This factsheet was last updated in April 2015.
What is flexible working?
The term ‘flexible working’ describes a type of working arrangement which gives some degree of flexibility on how long, where, when and at what times employees work. The flexibility can be in terms of working time, working location or the pattern of working.
Flexible working practices include:
Part-time working: work is generally considered part-time when employers are contracted to work anything less than full-time hours.
Term-time working: a worker remains on a permanent contract but can take paid/unpaid leave during school holidays.
Job-sharing: a form of part-time working where two (or occasionally more) people share the responsibility for a job between them.
Flexitime: allows employees to choose, within certain set limits, when to begin and end work.
Compressed hours: compressed working weeks (or fortnights) don't necessarily involve a reduction in total hours or any extension in individual choice over which hours are worked. The central feature is reallocation of work into fewer and longer blocks during the week.
Annual hours: the total number of hours to be worked over the year is fixed but there is variation over the year in the length of the working day and week.
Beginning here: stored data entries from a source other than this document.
# Learned estimates of DFT results for real and hypothetical materials (not first-principles results)

* Ta2Nb3Ga2O14 in P63: ML-HSE06 hybrid DFT electronic permittivity 5.7
* YNi₂Ga in Fm3̄m: ML-DFT (PBEsol) bulk modulus 125 GPa
* PtSeO in P3m1: ML-r²SCAN+D4 mean lattice thermal conductivity with one isotope of each element at 300 K by the Boltzmann equation in r2SCAN 58 W/(m K)
* DyNi₅P₂ in Immm: ML-DFT (PBEsol) shear modulus 82 GPa
* BaSb₄O₆ in P4/mmm: ML-r2SCAN meta-GGA phonon-limited resistivity at 300 K 49 μΩ cm
* CsPbPuCl₆ in C2: ML-HSE06 hybrid DFT estimated band gap 3.6 eV
* Ba₃CaHf₄P₈O₃₂ in P2₁, neutral hafnium vacancy defect (VHf), Hf-rich: ML-r2SCAN meta-GGA formation energy 16.5 eV
* In₀.₅₆₂₅Ga₀.₄₃₇₅As₀.₁₂₅P₀.₈₇₅/AlAs₀.₅₆₂₅Sb₀.₄₃₇₅ interface on a (001) GaAs substrate: ML-HSE06 + spin-orbit coupling (remark: this method failed a lab check) hole barrier from the first layer into the second -0.5 eV
* monolayer MoSSe (S side down) on Ti(10-11): ML-r²SCAN+rVV10 with HSE06 band edges (remark: this method failed a lab check) electron barrier 1.0 eV
* amorphous Co54Al34Si12 oxide: ML-r2SCAN meta-GGA (remark: a learned potential made the glass) estimated gap with tail states 2.9 eV
* film of a-Zr₀.₉Si₀.₁O₂ on Si: ML-r²SCAN with hybrid band edges (remark: a learned potential made the glass; this method failed a lab check) electron barrier 1.2 eV
* TaFe₂Pt₅ in Fmm2: ML-r2SCAN meta-GGA estimated band gap 0.0 eV
* Ca₂GaSbO₆ in I4/m, carbon substituting for oxygen (CO): ML-r²SCAN with HSE06 band edges (remark: further charges may be stable) transition level above valence band (0/-1) 3.2 eV
* Bi₄Zr₃O₁₂ (111) surface in P1̄: ML-r2SCAN meta-GGA ionization energy 5.7 eV
* ZnGa₂O₂ in Cmc2₁: ML-r2SCAN meta-GGA estimated band gap 0.0 eV
* Pt₂Ge₃ (100) contact on HfSiO₄ (100): ML-r²SCAN+rVV10 with HSE06 band edges (remark: this method failed a lab check) electron barrier 2.8 eV
* Mn₂GeSe₄ in Pnma, for T = 300 K: ML-r2SCAN meta-GGA isotopically pure lattice thermal conductivity 1.6 W/(m K)
* BeSiAs₂ in I4̄2d, aluminum substituting for beryllium (AlBe): ML-HSE06 hybrid DFT (remark: further charges may be stable) transition level above valence band (+1/0) 1.6 eV
* a-(In₂O₃)₀.₃₆₁(WO₃)₀.₂₇₂(SnO₂)₀.₂₁₈(ZnO)₀.₁₅: ML-r²SCAN+rVV10 (remark: a learned potential made the glass) Young's modulus 94 GPa
* 1L HfSe₂/Ga (010): ML-r²SCAN+rVV10 unrelaxed work of separation 0.6 J/m²
* Ba₂CoSO₆ in P2₁/c: ML-HSE06, on the structure from r²SCAN+U electronic permittivity 3.5
* amorphous Co89Mo11 oxide: ML-r²SCAN with HSE06's shift (remark: a learned potential made the glass; this method failed a lab check) estimated Tauc gap 3.6 eV
* AlGaAs₂ (110) covered by Ta₅Si₃: ML-r2SCAN meta-GGA interface energy 1.5 J/m²
* YNi₂Zn₂C in P4/mmm: ML-r2SCAN meta-GGA plasma frequency 4.3 eV
* a-La₀.₅₃Hf₀.₄₃Zr₀.₀₄O₁.₄₈₇N₀.₁₆₅: ML-r²SCAN+rVV10 (remark: a learned potential made the glass) Young's modulus 101 GPa
* Ba₃Al₂ in Cmmm: ML-r2SCAN meta-GGA formation energy -0.2 eV/atom
* AlTc₂Ga (110) surface in Fm3̄m: ML-RPBE adsorption energy of O by RPBE -0.4 eV
* SnNF in F222: ML-r2SCAN meta-GGA electronic permittivity by r2SCAN 4.0
* K₂Li₂HfO₄ (001) surface in Cmce: ML-r2SCAN meta-GGA ionization energy 4.4 eV
* amorphous SiO₂/HfO₂ with a mixed-oxide dipole layer (75% Ba, 25% Pb): ML-r2SCAN meta-GGA (remark: a learned potential made the glass; this method failed a lab check; the HfO2 is largely crystalline) threshold shift -1.32 V
* Na₃In₃Sn in C2/m: ML-r2SCAN meta-GGA plasma frequency 3.1 eV
* K₂Rh₂NpS₆ in Cm: ML-r2SCAN meta-GGA hole mass 8 m_e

| crystal | symmetry | functional | ΔE<sub>f</sub> [eV per atom] |
|---|---|---|---|
| orthorhombic cesium nickel sulfide (Cs<sub>2</sub>NiS<sub>2</sub>) | No. 65 | ML-r2SCAN+rVV10 | -1.0 |
| monoclinic Hf<sub>2</sub>SnGeO<sub>6</sub> | No. 14 | ML-r2SCAN+rVV10 | -2.8 |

Values estimated by a neural network for materials that may not exist:

ML-r²SCAN+rVV10 predicts that MgGa2Te3Se (P1) (300 K) has a four phonon percent of heat carrying phonons scattering of 9.1.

Surrogate-model predictions for materials that may not exist.

Calculations on a substitutional Sc impurity at the Sn site in SnBeAg2Se4 (space group No. 121) (Δμ at the growth limit of lowest defect ΔH_f) with ML-r²SCAN+rVV10 with HSE06 band edges (remark: further charges may be stable) yield an E_form (E_F at midgap) of 0.89 eV.
Calculations on a substitutional Al impurity at the Si site in BeSiAs2 (space group No. 122) (Δμ at the growth limit of lowest defect ΔH_f) with ML-r²SCAN with HSE06 band edges (remark: further charges may be stable) yield an E_form (E_F at midgap) of -0.10 eV.
With an ML model of the study of a defect (r²SCAN, against HSE06's band edges), we obtain for interstitial Se in CaTc2Sn3Pb5O16 (space group P-1) (remark: further charges may be stable) an E_form (mid-gap Fermi level, growth conditions favoring the defect) of 3.58 eV.
Calculations on a substitutional Al impurity at the Hf site in Hf3CeO8 (space group No. 1) with an ML model of the study of a defect (r²SCAN, against HSE06's band edges) (remark: further charges may be stable) yield an E_form (mid-gap Fermi level, growth conditions favoring the defect) of 1.83 eV.
Calculations on interstitial O in ZrTiNbSbO8 (space group P6322) (in the growth that favours it most) with ML-r²SCAN with HSE06 band edges (remark: further charges may be stable) yield an E_form (E_F at midgap) of 1.32 eV.
With ML-r²SCAN with HSE06 band edges, we obtain for a substitutional Al impurity at the Ti site in TiHf7O16 (space group No. 1) (Δμ at the growth limit of lowest defect ΔH_f) (remark: further charges may be stable) an E_form (E_F at midgap) of 0.66 eV.
With ML-r²SCAN with HSE06 band edges, we obtain for a substitutional N impurity at the S site in Hg3PbS4 (space group No. 121) (Δμ at the growth limit of lowest defect ΔH_f) (remark: further charges may be stable) an E_form (E_F at midgap) of 3.71 eV.
Calculations on a substitutional As impurity at the S site in MgS (space group No. 186) (Δμ at the growth limit of lowest defect ΔH_f) with ML-r²SCAN+rVV10 with HSE06 band edges (remark: further charges may be stable) yield an E_form (E_F at midgap) of 1.47 eV.
With ML-r²SCAN with HSE06 band edges, we obtain for a substitutional Zr impurity at the Lu site in cubic Lu2O3 (Δμ at the growth limit of lowest defect ΔH_f) (remark: further charges may be stable) an E_form (E_F at midgap) of -1.53 eV.
Calculations on a substitutional Ga impurity at the Al site in AlZn2CuSe4 (space group No. 121) (Δμ at the growth limit of lowest defect ΔH_f) with ML-r²SCAN+rVV10 with HSE06 band edges (remark: further charges may be stable) yield an E_form (E_F at midgap) of 0.01 eV.
With ML-r²SCAN with HSE06 band edges, we obtain for a substitutional Mn impurity at the Ti site in sillenite TiBi12O20 (Δμ at the growth limit of lowest defect ΔH_f) (remark: further charges may be stable) an E_form (E_F at midgap) of -0.22 eV.
With ML-r²SCAN with HSE06 band edges, we obtain for Na on the Ta site in TaNa3O4 (space group No. 15) (Δμ at the growth limit of lowest defect ΔH_f) (remark: further charges may be stable) an E_form (E_F at midgap) of 1.72 eV.
Calculations on Se on As's site in GaGeAs2 (space group P-3m1) (in the growth that favours it most) with ML-r²SCAN with HSE06 band edges (remark: further charges may be stable) yield an E_form (E_F at midgap) of 0.79 eV.
Calculations on the O self-interstitial in Sm2Si2O7 (space group No. 12) (Δμ at the growth limit of lowest defect ΔH_f) with ML-r²SCAN with HSE06 band edges (remark: further charges may be stable) yield an E_form (E_F at midgap) of 1.49 eV.
With ML-r²SCAN+rVV10 with HSE06 band edges, we obtain for Se vacancy in KSrVSe4 (space group P21/m) (in the growth that favours it most) (remark: further charges may be stable) an E_form (E_F at midgap) of 1.57 eV.
With ML-r²SCAN with HSE06 band edges, we obtain for O on N's site in Al7BN8 (space group Cm) (in the growth that favours it most) (remark: further charges may be stable) an E_form (E_F at midgap) of -0.57 eV.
compound & space group & theory & remark & result \\
\hline
melt-quenched amorphous Ge–Te–Se (50 at.% Ge, 37 at.% Te and 13 at.% Se) & - & ML-r2SCAN with HSE06's shift & a learned potential made the glass; this method failed a lab check & estimated optical gap E_opt from Tauc extrapolation 0.41 eV \\
Cs₄PuF₁₀ & P4/m, tetragonal & ML-r2SCAN & - & estimated VBM–CBM gap 0.98 eV \\
amorphous Si47Ta27Y26 oxynitride with 30% N & - & ML-r2SCAN & a learned potential made the glass & estimated band gap (tail states included) 2.90 eV \\
Y4B & P21/m & ML-r2SCAN & - & elastic shear modulus 26.8 GPa \\
Ga₅As₃Te₃ & Pmm2, orthorhombic & ML-r2SCAN+rVV10 & without LO-TO splitting & highest optical phonon frequency at Γ 273 cm⁻¹ \\
Yb₃Bi₆PbCl₃O₁₄ & P1̄, triclinic & ML-r2SCAN & - & effective mass of holes 5.4 mₑ \\
a-Ba–Pd–Ti–Mg (36 at.% Ba, 28 at.% Pd, 25 at.% Ti and 11 at.% Mg) & - & ML-r2SCAN & a learned potential made the glass & ΔE_form -0.22 eV per atom \\
SnGe₂Te₃ & C2, monoclinic & ML-r2SCAN+rVV10 & - & estimated VBM–CBM gap 0.31 eV \\
CdNi electrode on a-Al₂O₃ & - & ML-r2SCAN & a learned potential made the glass & work of separation with slabs frozen at the interface geometry 0.61 J m⁻² \\
Mn₅Al₆Ga₄Ni₅(112̄3) surface & R3̄m, rhombohedral & ML-r2SCAN+rVV10 & - & WF 4.41 eV \\
In₀.₁₂₅Ga₀.₈₇₅As₀.₅₆₂₅P₀.₄₃₇₅/Ge heterostructure (substrate: GaAs(001)) & - & ML-HSE06+SOC & this method failed a lab check & VBM of the first layer relative to the second layer -0.71 eV \\
amorphous Ge30Al19Te51 & - & ML-r2SCAN+D3 & a learned potential made the glass & energy of formation per atom -0.14 eV per atom \\
Tb₂GeO₅ & Pnma, orthorhombic & ML-r2SCANh & - & ε(0) 12.3 \\
a-Ga₂Zr₂O₇/4H-SiC & - & ML-r2SCAN with hybrid band edges & a learned potential made the glass; this method failed a lab check & conduction-edge offset (insulator relative to the semiconductor) 0.22 eV \\
VTe₂ contact to ML arsenene & - & ML-r2SCAN+rVV10 & - & unrelaxed interfacial cleavage energy 0.26 J m⁻² \\
NiRh2Te4 & C2/m & ML-r2SCAN & - & Drude plasma frequency 2.70 eV \\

Employees may or may not have an element of choice over working patterns.
Working from home on a regular basis: workers regularly spend time working from home.
Mobile working/teleworking: this permits employees to work all or part of their working week at a location remote from the employer's workplace.
Career breaks: career breaks, or sabbaticals, are extended periods of leave – normally unpaid – of up to five years or more.
Commissioned outcomes: there are no fixed hours, but only an output target that an individual is working towards.
Zero hours contracts: in which an individual has no guarantee of a minimum number of working hours, so they can be called upon as and when required and paid just for the hours they work.